Friday, May 25, 2012

Text embedded in my digital paintings:


Text embedded in my digital paintings:

For human beings throughout history, love has been considered a mystery, for it is an emotional experience that is both transcen­dent and personal at the same time. Love is perhaps the most familiar yet most unknowable of our emotions. It can transport us beyond our ego and fill us with bliss and compassion, but it can also be a crucible of rawness, pain, and illusion.

Particularly in an intimate relationship be it romantic or everyday love's power can magically expand our humanity. At its very best, passion is spacious, open, compassionate, and even joyful.

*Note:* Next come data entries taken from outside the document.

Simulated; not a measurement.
{"formula": "Fr3Br2Cl", "space_group": "P-3m1", "property": "spin–orbit splittings at the band edges", "method": {"name": "r²SCAN with spin–orbit coupling", "program": "dft", "known_error": "In our tests on 11 semiconductors with no atom heavier than tellurium, r²SCAN's split-off energies were typically 5% under the measured ones (in Carrier and Wei, arXiv:cond-mat/0403409), while its gaps are usually too narrow, and its spin splittings have had only one test against measurement (Sakano et al., arXiv:1205.3005)."}, "notes": ["The bands, and so the gap, were made self-consistent with spin–orbit coupling, with no atom moved.", "The crystal has an inversion, which with time reversal keeps every level twofold, so no band's spins are split.", "The remaining notes are on the crystal's structure and ground state.", "Nearly all the compounds of Fr from which the hull is built are copies of like elements' compounds, so a missing competing phase is likelier than usual.", "The gap of a halide in r²SCAN+rVV10 is typically 25 to 35% too narrow, by our tests.", "With spin–orbit coupling a gap in r²SCAN+rVV10 is usually too narrow, so it needn't be nearer the real one than the gap without."], "structure": {"cell": {"a": 5.136, "c": 12.593}, "sites": [["Fr", "1a", 0, 0, 0], ["Fr", "2d", "1/3", "2/3", 0.3449], ["Br", "2d", "1/3", "2/3", 0.8274], ["Cl", "1b", 0, 0, 0.5]], "relaxed_in": "r²SCAN+rVV10", "starting_structure": "a guess, made by putting other elements into another crystal's structure, with its cell estimated from like compounds, by learned potentials and a fit to DFT's volumes"}, "values": {"r²SCAN_gap_without_the_coupling_eV": 4.55, "r²SCAN_gap_with_the_coupling_eV": 4.33, "valence_top_at": "M", "conduction_bottom_at": "Γ", "valence_spin_splitting_meV": 0, "valence_spin_splitting_coefficient_α_eV_Å": 0, "conduction_spin_splitting_meV": 0, "conduction_spin_splitting_coefficient_α_eV_Å": 0}, "ground_state": {"method": "r²SCAN+rVV10", "program": "dft", "energy_above_hull_meV_per_atom": 54, "magnetic_order": "none"}, "notes_on_the_results": {"notes": ["Without the coupling, neither edge is a threefold level that lies clear of the other bands, so no split-off energy is given."]}, "run_times": {"this_property": ["r²SCAN single point, 2 runs (6 atoms): 7 s (50 k-points) and 11 s (144 k-points) on 4 vCPUs (Intel Xeon).", "r²SCAN single point with band energies, 2 runs (6 atoms, 50 k-points): 10 s (bands at 16 k-points) and 16 s (bands at 51 k-points) on 4 vCPUs.", "r²SCAN+SOC single point with band energies (6 atoms, 50 k-points, with a search for the band edges over many further k-points): 2.7 min on 16 vCPUs (Intel Xeon).", "Together these used 46 vCPU-minutes."]}}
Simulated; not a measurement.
{"formula": "Cu5AlGe", "space_group": "P4/mmm", "property": "electric field gradients and quadrupole couplings", "method": {"name": "r²SCAN", "program": "dft", "known_error": "In our tests on 74 crystals, 83 quadrupole couplings of various elements lay typically 10% from the measured ones, and within 25% four times in five, though small ones can be far off."}, "notes": ["The gradients are for atoms at rest. Vzz is the tensor's principal value of largest size. A coupling is the size of eQVzz/h, for the isotope's tabulated quadrupole moment Q (Stone, IAEA, INDC(NDS)-0833, 2021). A site's number counts its element's sites in the structure's order."], "caution": "Some of these results are doubtful; see the notes after them.", "values": {"sites": {"Cu1": {"Vzz_1e21_V_per_m2": 0.38, "asymmetry": 0.0, "Vzz_axis": "along c", "isotope": "63Cu", "quadrupole_coupling_size_MHz": 2.04, "highest_NQR_line_MHz": 1.02}, "Cu2": {"Vzz_1e21_V_per_m2": 1.04, "asymmetry": 0.48, "Vzz_axis": "along c", "isotope": "63Cu", "quadrupole_coupling_size_MHz": 5.53, "highest_NQR_line_MHz": 2.87}, "Al": {"Vzz_1e21_V_per_m2": -1.04, "asymmetry": 0.0, "isotope": "27Al", "quadrupole_coupling_size_MHz": 3.69, "highest_NQR_line_MHz": 1.11}, "Ge": {"Vzz_1e21_V_per_m2": 7.08, "asymmetry": 0.0, "isotope": "73Ge", "quadrupole_coupling_size_MHz": 33.6, "highest_NQR_line_MHz": 5.59}}}, "structure": {"cell": {"a": 3.854, "c": 6.245}, "sites": [["Cu", "1a", 0, 0, 0], ["Cu", "4i", 0, 0.5, 0.2667], ["Al", "1c", 0.5, 0.5, 0], ["Ge", "1b", 0, 0, 0.5]], "relaxed_in": "r²SCAN", "starting_structure": "a calculated one from the Alexandria database"}, "ground_state": {"method": "r²SCAN", "program": "dft", "energy_above_hull_meV_per_atom": 102, "magnetic_order": "none"}, "notes_on_the_results": {"notes": ["At Cu1, a coarser mesh of k-points changes the gradient by 18%.", "At Cu2, a coarser mesh of k-points changes the gradient by 6%.", "By Löwdin's projections, Cu1's d orbitals hold 9.75 electrons, and dxy + dx²−y² − (dxz + dyz)/2 − dz² is −0.02, with z along the axis of Vzz; Cu2's d orbitals hold 9.73 electrons, and dxy + dx²−y² − (dxz + dyz)/2 − dz² is +0.01, with z along the axis of Vzz. These counts move charge from anions to cations, so they compare only between sites with like neighbours, and to about 0.03 electron. A positive imbalance makes Vzz more positive, but uneven p orbitals, which aren't counted, often outweigh it.", "At Al and Ge, a coarser mesh of k-points may change the gradient by up to a quarter, or by 0.04 × 10²¹ V/m² where it is small."]}, "run_times": {"this_property": ["r²SCAN single point with electric field gradients (7 atoms, 4,050 k-points): 12 s on 16 vCPUs (Intel Xeon).", "r²SCAN single point with electric field gradients (7 atoms, 1,960 k-points): 25 s on 4 vCPUs (Intel Xeon).", "r²SCAN single point (7 atoms, 968 k-points): 22 s on 4 vCPUs (Intel Xeon).", "Together these used 6.3 vCPU-minutes."]}}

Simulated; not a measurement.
{"formula": "Cd8Te7Se", "space_group": "F-43m", "property": "electronic permittivity and Born charges", "method": {"name": "HSE06 perturbation theory, with the ions held, on the structure from r²SCAN+rVV10", "program": "dft", "known_error": "In our tests of HSE06 on 19 crystals without moments, the electronic permittivity was typically 2% from the measured one, and at worst 35% too low."}, "notes": ["Those differ slightly, which adds to the error of any difference between the runs, and can by itself fail a check.", "The structure's stability wasn't tested in HSE06.", "The values leave out spin–orbit coupling.", "The remaining notes are on the crystal's structure and ground state.", "Without spin–orbit coupling, a narrow gap in r²SCAN+rVV10 of a compound of Sb, Te, Hg or Tl can be too wide as well as too narrow.", "With spin–orbit coupling a gap in r²SCAN+rVV10 is usually too narrow, so it needn't be nearer the real one than the gap without."], "caution": "Some of these results are doubtful; see the notes after them.", "values": {"electronic_permittivity": null, "refractive_index": null, "principal_refractive_indices": null, "birefringence": null, "reflectance_below_the_gap": null, "electronic_polarisability_Å3_per_formula_unit": null, "electronic_permittivity_tensor": null, "born_charges_e": null}, "structure": {"cell": {"a": 12.931}, "sites": [["Cd", "16e", 0.1254, 0.1254, 0.1254], ["Cd", "16e", 0.6201, 0.6201, 0.6201], ["Te", "4a", 0, 0, 0], ["Te", "24g", 0.5011, 0.25, 0.25], ["Se", "4b", 0.5, 0.5, 0.5]], "relaxed_in": "r²SCAN+rVV10", "starting_structure": "an ordered model of a disordered alloy, made by putting other elements into a structure from the Materials Project or the Crystallography Open Database and relaxing it with the learned potential PET-OMat"}, "ground_state": {"method": "r²SCAN+rVV10", "program": "dft", "energy_above_hull_meV_per_atom": 7, "magnetic_order": "none"}, "notes_on_the_results": {"notes": ["The numbers that follow are only as calculated, and are too unsure to count as results. The response to a field didn't converge with the k-points of our usual mesh, and no finer one was run.", "Electronic permittivity ε∞, with the ions held: 6.63. Well below the gap and above the vibrations, the mean gives a refractive index of 2.574.", "Born charges in e, as means over directions: Cd1 +2.17, Cd2 +2.26, Te1 −2.19, Te2 −2.17, Se −2.52.", "Where the gap without exact exchange is narrow or closed, as it is here, HSE06's electronic permittivity can be far off.", "The remaining notes are on the crystal's structure and ground state.", "The ground state's band edges weren't searched for again with spin–orbit coupling, so its gap with that may be too wide."]}, "run_times": {"this_property": ["HSE06 single point (16 atoms, 16 k-points): 32 s on 16 vCPUs (AMD EPYC).", "HSE06 DFPT permittivity and Born charges with their ground state (16 atoms, 16 k-points): 5.0 min on 32 vCPUs (AMD EPYC).", "r²SCAN DFPT permittivity and Born charges with their ground state (16 atoms, 16 k-points): 4.1 min on 16 vCPUs (Intel Xeon).", "r²SCAN DFPT permittivity and Born charges with their ground state (16 atoms, 4×4×4 k-mesh, 6×6×6 k-mesh for the density and further k-points of its own for the field's response): 2.7 min on 16 vCPUs (AMD EPYC).", "Together these used 4.6 vCPU-hours."]}}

Yet how ironic that, as imperfect human beings, we yearn for "per­fect love," for it will always elude us—the experience of love, whether painful or joyful, is always perfectly imperfect; this is love's paradox

 "If you can­not fall in love, you cannot get enlightened." For it is this state of leaping into the chaos of love—of being open, uncertain, and vulnerable---that becomes a stepping-stone to our highest self. When we truly love another person, we "lose ourselves," or our self is somehow transcended—even in a moment of wild carnal desire, some tenderness for our beloved arises and it cracks our heart open and changes us forever.

If we can remember the fragility of love and see our beloved through the lens of impermanence, appreciation naturally arises; in Japanese this is known as mono no aware, the beauty of the transitory, be it a flower or love itself. As with all of life, within the seed of love is the seed of sorrow and death, which heightens its poignancy. Through loving one other person with this "bro­ken heart," we have the rare opportunity to learn to focus less on our self and more on others—and that is the beginning of "true" love.